In the email thread about YANG, what does the text say will happen to any clients working with the old data as soon as the data is moved?

(Provided passage)
###

> On 21 Aug 2015, at 15:01, Martin Bjorklund <[email protected]> wrote:
> 
> Robert Wilton <[email protected]> wrote:
>> Hi Martin,
>> 
>> On 20/08/2015 09:15, Martin Bjorklund wrote:
>>> Andy Bierman <[email protected]> wrote:
>>>> On Wed, Aug 19, 2015 at 4:25 AM, Martin Bjorklund <[email protected]>
>>>> wrote:
>>>> 
>>>>> Robert Wilton <[email protected]> wrote:
>>>>>> 
>>>>>> On 18/08/2015 18:22, Andy Bierman wrote:
>>>>>>> This is how languages like SMIv2 and YANG work.
>>>>>>> A conceptual object is given a permanent "home" within the tree of
>>>>>>> object identifiers.
>>>>>>> Moving data is very expensive, since any clients working with the old
>>>>>>> data
>>>>>>> will break as soon as the data is moved.
>>>>>>> 
>>>>>>>  I am not convinced the IETF can or should come up with a set of
>>>>>>>  containers
>>>>>>> that covers every possible topic that can be modeled in YANG.
>>>>>> I mostly agree, but having some more structure/advice as to where to
>>>>>> place YANG modules may be helpful.  I'm thinking more along the lines
>>>>>> of broad categories rather than precise locations.
>>>>> +1
>>>>> 
>>>>>>>     If someone wants to builds a YANG controller node that is managing
>>>>>>>     the configuration for a network of devices then wouldn't they want
>>>>>>>     a particular device's interface configuration to be located
>>>>>>>     somewhere like /network/device/<device-name>/interfaces/interface?
>>>>>>>     Ideally, they would be able to use the same YANG definitions that
>>>>>>>     are defined for /interfaces/ but root them relative to
>>>>>>>     /network/device/<device-name>/.

###

(Dataset)
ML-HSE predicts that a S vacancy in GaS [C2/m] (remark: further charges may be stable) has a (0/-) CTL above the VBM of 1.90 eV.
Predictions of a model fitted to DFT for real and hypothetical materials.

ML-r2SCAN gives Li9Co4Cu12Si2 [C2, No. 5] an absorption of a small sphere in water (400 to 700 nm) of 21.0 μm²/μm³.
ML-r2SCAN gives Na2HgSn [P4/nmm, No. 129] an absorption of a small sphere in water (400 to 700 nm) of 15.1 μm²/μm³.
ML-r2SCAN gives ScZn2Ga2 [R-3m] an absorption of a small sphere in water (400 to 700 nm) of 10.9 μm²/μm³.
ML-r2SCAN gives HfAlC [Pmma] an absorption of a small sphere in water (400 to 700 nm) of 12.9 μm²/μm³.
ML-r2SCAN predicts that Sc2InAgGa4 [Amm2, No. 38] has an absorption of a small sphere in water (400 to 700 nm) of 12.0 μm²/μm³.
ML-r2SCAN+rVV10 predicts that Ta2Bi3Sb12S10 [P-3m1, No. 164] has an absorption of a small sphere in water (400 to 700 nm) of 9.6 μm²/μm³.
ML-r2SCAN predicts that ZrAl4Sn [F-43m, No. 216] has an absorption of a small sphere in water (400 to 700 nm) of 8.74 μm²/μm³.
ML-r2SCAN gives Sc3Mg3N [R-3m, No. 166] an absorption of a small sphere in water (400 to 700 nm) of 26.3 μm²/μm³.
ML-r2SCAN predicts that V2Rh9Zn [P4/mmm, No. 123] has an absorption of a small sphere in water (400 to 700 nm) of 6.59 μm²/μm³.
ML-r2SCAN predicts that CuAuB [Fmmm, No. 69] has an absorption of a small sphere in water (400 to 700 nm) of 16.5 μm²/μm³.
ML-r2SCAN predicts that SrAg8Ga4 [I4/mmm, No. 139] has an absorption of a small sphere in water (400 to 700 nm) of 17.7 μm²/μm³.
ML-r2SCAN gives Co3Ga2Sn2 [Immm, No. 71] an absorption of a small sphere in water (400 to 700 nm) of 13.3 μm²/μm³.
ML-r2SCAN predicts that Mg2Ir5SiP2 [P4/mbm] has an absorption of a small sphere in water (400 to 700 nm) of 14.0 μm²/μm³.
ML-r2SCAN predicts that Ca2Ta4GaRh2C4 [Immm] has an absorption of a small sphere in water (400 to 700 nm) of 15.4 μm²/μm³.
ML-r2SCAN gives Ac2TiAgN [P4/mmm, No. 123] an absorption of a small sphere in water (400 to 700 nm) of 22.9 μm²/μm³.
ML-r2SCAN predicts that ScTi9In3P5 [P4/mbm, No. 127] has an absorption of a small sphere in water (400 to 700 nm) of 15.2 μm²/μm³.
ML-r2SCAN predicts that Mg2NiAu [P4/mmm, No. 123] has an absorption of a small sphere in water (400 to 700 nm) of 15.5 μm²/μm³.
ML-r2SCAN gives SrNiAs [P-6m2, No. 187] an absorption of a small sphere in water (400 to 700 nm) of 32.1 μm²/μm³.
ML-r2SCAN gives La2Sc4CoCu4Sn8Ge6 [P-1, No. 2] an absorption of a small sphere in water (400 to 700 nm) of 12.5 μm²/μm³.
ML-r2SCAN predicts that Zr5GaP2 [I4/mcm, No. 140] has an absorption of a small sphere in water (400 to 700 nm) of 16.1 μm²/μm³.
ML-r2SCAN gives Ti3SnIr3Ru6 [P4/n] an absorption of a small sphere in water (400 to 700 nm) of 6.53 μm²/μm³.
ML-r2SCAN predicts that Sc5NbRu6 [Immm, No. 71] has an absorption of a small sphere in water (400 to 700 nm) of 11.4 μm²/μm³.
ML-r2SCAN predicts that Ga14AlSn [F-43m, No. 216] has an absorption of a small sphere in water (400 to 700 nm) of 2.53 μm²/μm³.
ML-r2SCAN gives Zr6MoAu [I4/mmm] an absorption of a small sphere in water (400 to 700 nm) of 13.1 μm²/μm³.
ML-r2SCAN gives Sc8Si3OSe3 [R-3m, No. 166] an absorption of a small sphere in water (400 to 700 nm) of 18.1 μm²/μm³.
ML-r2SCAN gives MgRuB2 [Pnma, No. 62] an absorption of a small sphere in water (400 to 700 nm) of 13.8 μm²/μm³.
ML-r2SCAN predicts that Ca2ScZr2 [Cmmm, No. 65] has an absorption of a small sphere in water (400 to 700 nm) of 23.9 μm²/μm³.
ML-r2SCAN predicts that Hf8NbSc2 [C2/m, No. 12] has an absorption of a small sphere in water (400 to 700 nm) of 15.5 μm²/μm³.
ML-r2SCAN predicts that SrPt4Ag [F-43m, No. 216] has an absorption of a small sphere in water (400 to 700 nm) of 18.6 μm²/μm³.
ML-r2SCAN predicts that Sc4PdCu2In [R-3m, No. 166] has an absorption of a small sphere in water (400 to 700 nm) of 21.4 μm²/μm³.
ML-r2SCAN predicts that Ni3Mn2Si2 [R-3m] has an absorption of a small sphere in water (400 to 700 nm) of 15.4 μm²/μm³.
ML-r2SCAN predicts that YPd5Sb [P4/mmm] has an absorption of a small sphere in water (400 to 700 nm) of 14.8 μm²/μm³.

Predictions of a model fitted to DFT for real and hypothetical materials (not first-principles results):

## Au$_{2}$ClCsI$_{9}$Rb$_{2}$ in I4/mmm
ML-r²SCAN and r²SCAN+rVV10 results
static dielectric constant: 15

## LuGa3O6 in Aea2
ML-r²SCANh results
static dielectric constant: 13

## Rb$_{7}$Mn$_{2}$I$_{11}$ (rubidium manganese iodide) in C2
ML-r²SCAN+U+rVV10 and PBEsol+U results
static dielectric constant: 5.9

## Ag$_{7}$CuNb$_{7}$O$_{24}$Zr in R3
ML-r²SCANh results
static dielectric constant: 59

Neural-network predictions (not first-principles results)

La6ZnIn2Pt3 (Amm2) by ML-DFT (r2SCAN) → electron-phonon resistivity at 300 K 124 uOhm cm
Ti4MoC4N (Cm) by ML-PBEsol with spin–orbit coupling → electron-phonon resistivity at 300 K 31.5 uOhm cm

###

(Response for this exercise)
They will break.